◆ Tasks and exercises
1. Please answer these questions from the thread on unique name detection in table headers:
(a) How many views does it show for the last 30 days?
(b) In which column is the actual information of a single trace saved?
(c) Which button is to be clicked to upload a representative data file?
2. List, in order, every line of the thread on unique name detection in table headers that contains a calendar date, quoting each line in full.

◆ Selected excerpt
== Segment start ==
Unique name detection in table headers

2 views (last 30 days)
H.P.
H.P. on 4 May 2023
Answered: Stephen23 on 5 May 2023
Hi,
I have a bunch of data that I need to process. My data consists of plot information with multiple traces within one plot. The generated data is written into multiple tables within one .txt file. Each table represents the information of a single trace. As each trace within a file belongs to the same plot, all tables have the same amount of data points, resulting in an equal number of rows and sorting (This makes my life a lot easier) A picture is attached to this post. However, the actual information of a single trace is saved in the last column, the other colums show parameters that the data point is corresponding to. This results in a lot of abundant stuff within a single file that does not provide any additional information.
As all tables have the same formatting and sorting, I want to extract the last column of each table within the file and generate one single table from it. I was thinking of a solution in which a new column is created whenever a new header name is detected, which would allow for a variable amount of traces to be detected. I do not have the programming knowledge to pull this off however, any tip how to tackle this problem is greatly appreciated.
  2 Comments
Stephen23
Stephen23 on 4 May 2023
Please upload a representative data file by clicking the paperclip button.
== Segment end ==
◆ Record excerpts
== Segment start ==
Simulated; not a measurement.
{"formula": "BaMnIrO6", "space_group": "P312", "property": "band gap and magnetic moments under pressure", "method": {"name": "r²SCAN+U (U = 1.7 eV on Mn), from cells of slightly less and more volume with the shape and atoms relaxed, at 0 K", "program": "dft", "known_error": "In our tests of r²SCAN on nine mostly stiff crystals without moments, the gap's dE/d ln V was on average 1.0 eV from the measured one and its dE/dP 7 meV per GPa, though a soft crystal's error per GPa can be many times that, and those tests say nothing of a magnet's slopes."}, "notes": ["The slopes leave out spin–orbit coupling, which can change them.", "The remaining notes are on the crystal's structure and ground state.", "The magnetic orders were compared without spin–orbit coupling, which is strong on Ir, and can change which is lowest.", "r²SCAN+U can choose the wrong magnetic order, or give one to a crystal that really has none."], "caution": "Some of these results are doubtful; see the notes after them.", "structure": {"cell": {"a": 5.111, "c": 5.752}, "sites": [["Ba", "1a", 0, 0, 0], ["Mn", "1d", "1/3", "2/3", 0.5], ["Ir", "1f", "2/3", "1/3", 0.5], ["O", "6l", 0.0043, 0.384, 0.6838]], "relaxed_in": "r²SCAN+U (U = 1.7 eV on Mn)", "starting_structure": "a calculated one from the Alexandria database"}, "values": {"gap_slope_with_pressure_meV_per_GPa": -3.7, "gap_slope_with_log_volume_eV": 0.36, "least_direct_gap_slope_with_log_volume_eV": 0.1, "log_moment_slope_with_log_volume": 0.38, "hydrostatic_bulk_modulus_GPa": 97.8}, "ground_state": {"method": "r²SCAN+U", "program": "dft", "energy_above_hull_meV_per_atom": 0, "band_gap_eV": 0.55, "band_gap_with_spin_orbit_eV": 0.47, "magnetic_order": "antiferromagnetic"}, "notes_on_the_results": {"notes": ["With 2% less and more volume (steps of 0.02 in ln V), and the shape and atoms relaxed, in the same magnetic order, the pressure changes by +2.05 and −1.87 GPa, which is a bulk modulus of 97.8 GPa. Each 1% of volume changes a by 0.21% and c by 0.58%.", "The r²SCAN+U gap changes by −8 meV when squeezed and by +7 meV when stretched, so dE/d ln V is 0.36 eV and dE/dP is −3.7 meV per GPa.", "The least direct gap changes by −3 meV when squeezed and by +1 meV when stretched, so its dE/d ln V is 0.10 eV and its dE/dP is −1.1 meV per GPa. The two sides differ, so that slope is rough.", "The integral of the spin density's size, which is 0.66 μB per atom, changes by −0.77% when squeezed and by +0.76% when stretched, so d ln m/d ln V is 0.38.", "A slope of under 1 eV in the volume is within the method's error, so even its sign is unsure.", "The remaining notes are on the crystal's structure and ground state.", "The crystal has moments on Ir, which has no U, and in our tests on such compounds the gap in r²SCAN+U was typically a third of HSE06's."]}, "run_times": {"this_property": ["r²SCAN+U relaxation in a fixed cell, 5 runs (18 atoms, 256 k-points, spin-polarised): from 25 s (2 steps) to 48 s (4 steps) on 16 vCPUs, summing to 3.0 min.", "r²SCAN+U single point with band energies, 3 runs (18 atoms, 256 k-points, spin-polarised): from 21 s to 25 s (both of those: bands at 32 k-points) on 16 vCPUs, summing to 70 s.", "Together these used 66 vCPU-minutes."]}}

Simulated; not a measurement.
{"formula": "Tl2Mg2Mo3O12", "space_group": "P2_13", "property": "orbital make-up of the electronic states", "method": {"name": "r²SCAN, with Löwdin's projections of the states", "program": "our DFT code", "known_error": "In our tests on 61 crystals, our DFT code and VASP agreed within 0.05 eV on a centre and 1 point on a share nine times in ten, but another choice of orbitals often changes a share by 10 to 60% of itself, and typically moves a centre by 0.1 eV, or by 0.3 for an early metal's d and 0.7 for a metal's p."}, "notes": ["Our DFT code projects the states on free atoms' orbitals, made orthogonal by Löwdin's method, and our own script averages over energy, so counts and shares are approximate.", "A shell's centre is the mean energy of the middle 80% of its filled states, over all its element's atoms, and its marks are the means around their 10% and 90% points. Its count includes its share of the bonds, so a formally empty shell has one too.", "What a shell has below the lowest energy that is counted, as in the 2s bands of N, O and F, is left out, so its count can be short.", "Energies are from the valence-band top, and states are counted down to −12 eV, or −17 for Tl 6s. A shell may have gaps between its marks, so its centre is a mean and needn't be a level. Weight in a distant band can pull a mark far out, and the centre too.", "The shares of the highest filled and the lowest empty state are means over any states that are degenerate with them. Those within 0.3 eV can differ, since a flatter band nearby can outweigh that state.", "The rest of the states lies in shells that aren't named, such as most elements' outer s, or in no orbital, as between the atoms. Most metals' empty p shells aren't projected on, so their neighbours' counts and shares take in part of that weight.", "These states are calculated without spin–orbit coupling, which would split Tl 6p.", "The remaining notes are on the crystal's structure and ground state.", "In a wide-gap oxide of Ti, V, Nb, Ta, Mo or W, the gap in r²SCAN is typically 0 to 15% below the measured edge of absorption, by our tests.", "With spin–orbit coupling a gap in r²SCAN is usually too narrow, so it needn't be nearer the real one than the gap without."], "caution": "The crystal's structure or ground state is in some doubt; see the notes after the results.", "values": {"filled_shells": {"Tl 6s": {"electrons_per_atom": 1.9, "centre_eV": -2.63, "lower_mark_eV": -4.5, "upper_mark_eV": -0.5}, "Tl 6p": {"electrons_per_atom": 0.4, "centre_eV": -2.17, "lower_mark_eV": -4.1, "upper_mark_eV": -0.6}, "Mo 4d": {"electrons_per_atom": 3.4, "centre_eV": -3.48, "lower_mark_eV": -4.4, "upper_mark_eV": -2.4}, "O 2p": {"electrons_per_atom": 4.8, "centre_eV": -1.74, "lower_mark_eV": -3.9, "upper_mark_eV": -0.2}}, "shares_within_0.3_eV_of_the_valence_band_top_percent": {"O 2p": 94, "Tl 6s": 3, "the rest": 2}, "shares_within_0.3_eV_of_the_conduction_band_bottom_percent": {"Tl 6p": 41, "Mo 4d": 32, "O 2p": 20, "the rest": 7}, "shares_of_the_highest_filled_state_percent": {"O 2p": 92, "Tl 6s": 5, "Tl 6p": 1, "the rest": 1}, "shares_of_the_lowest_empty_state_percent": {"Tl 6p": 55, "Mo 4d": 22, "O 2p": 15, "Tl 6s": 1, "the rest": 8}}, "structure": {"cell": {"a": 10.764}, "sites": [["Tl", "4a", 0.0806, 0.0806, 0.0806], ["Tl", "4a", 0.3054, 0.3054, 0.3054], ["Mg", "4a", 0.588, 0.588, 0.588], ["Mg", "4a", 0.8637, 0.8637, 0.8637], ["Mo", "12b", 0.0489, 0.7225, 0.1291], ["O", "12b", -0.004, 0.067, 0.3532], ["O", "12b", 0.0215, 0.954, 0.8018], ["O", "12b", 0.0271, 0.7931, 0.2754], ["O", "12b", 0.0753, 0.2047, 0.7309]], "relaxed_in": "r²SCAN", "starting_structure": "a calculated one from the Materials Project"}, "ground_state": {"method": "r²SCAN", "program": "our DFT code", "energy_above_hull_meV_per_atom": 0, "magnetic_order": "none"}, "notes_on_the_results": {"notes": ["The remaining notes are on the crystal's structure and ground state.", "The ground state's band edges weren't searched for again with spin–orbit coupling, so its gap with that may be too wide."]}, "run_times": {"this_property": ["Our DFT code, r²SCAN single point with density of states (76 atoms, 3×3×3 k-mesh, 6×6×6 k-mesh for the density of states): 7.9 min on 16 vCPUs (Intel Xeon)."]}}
== Segment end ==
== Segment start ==
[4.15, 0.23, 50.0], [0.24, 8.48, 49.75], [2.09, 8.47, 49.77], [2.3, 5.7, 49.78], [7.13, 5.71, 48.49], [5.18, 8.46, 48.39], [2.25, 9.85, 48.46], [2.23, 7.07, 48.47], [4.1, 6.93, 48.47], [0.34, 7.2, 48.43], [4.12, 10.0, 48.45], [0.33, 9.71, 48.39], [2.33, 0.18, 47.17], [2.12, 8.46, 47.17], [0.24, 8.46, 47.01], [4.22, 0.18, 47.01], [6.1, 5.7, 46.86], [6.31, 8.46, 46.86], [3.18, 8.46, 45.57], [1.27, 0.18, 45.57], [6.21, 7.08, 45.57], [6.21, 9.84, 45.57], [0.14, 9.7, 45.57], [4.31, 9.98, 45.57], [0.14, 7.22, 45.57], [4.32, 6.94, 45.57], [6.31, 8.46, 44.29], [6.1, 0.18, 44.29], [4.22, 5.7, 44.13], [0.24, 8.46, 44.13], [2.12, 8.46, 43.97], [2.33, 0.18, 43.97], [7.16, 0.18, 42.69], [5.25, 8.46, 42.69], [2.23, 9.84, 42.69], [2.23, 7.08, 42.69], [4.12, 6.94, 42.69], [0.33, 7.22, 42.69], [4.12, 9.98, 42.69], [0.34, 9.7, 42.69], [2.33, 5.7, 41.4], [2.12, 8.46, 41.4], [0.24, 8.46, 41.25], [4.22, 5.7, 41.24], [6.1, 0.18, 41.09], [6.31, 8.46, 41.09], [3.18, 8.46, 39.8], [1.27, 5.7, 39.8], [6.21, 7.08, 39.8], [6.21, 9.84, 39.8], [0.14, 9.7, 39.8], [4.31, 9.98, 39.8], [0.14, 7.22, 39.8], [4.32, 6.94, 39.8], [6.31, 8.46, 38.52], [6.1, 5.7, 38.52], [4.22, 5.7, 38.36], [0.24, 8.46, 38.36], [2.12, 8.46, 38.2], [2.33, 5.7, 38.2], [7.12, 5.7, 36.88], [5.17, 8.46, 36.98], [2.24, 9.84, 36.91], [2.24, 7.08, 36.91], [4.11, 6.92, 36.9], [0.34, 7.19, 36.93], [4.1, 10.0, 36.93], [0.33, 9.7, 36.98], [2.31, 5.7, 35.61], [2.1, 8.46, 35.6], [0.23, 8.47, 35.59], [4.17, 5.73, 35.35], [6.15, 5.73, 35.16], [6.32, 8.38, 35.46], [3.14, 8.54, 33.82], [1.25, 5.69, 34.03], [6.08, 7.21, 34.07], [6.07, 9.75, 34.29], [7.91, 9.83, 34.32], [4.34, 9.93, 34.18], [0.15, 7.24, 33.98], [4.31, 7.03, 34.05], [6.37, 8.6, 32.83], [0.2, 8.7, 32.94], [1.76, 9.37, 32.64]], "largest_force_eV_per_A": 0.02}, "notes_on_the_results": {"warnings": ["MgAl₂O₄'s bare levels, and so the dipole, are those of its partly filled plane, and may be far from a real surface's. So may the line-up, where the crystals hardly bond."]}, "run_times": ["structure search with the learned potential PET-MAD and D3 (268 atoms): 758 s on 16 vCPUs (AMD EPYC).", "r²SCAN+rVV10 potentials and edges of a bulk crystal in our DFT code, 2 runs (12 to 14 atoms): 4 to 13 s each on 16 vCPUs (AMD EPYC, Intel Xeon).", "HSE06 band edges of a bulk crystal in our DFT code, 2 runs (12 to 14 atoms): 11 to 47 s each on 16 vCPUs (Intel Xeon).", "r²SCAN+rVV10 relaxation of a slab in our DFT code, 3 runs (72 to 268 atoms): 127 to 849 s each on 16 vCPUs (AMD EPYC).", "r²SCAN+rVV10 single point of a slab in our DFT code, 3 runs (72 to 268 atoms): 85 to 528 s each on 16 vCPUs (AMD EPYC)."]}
== Segment end ==
◆ Solution set
1.
(a) 2
(b) The last column
(c) The paperclip button

2.
- H.P. on 4 May 2023
- Answered: Stephen23 on 5 May 2023
- Stephen23 on 4 May 2023